▸ Problem details
In the records below, find the line containing "In the lab, Nb"; give it again exactly, along with every line that follows, and nothing else.

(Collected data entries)
First-principles data

HfP2V (Imm2) was studied in MACE-MPA-0 (machine-learned potential), where its compression modulus equals 151 GPa.
SnPt3S4 (Pmmm) was studied in PET-OMAD-S (machine-learned potential), where its compression modulus equals 89 GPa.
Ge2PbSi (P-4m2) was studied in GGA-PBE, where its compression modulus equals 49 GPa.
BiSbSe3 (Cm) was studied in PET-MAD-S 1.6+D3(BJ) (machine-learned potential), where its compression modulus equals 36 GPa.
As measured, Bi (R-3m) has a bulk modulus of 32 GPa (298 K). simple cubic bismuth (Pm-3m) was studied in WC, where its compression modulus equals 56 GPa.
Within GGA-PBE, GaLi3 (Fm-3m) is found to have a compression modulus of 26 GPa.
Measurements on MnS (Fm-3m) find a bulk modulus of 72 GPa. Within DFT-LDA, MnS (R-3m) is found to have a compression modulus of 94 GPa.
In the lab, Nb (Im-3m) shows a bulk modulus of 174.9 GPa (polycrystal, ultrasonic interferometry). Within GGA-PBE, bcc niobium is found to have a compression modulus of 173 GPa.
ordered Zr0.5Ti0.5C (P4/mmm) was studied in PET-OMAD-S (machine-learned potential), where its compression modulus equals 223 GPa.
Experimentally, Ge (Fd-3m) has a bulk modulus of 75.8 GPa (diamond cubic). germanium-I was studied in Tersoff (force field), where its compression modulus equals 76 GPa.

▸ Final answer
In the lab, Nb (Im-3m) shows a bulk modulus of 174.9 GPa (polycrystal, ultrasonic interferometry). Within GGA-PBE, bcc niobium is found to have a compression modulus of 173 GPa.
ordered Zr0.5Ti0.5C (P4/mmm) was studied in PET-OMAD-S (machine-learned potential), where its compression modulus equals 223 GPa.
Experimentally, Ge (Fd-3m) has a bulk modulus of 75.8 GPa (diamond cubic). germanium-I was studied in Tersoff (force field), where its compression modulus equals 76 GPa.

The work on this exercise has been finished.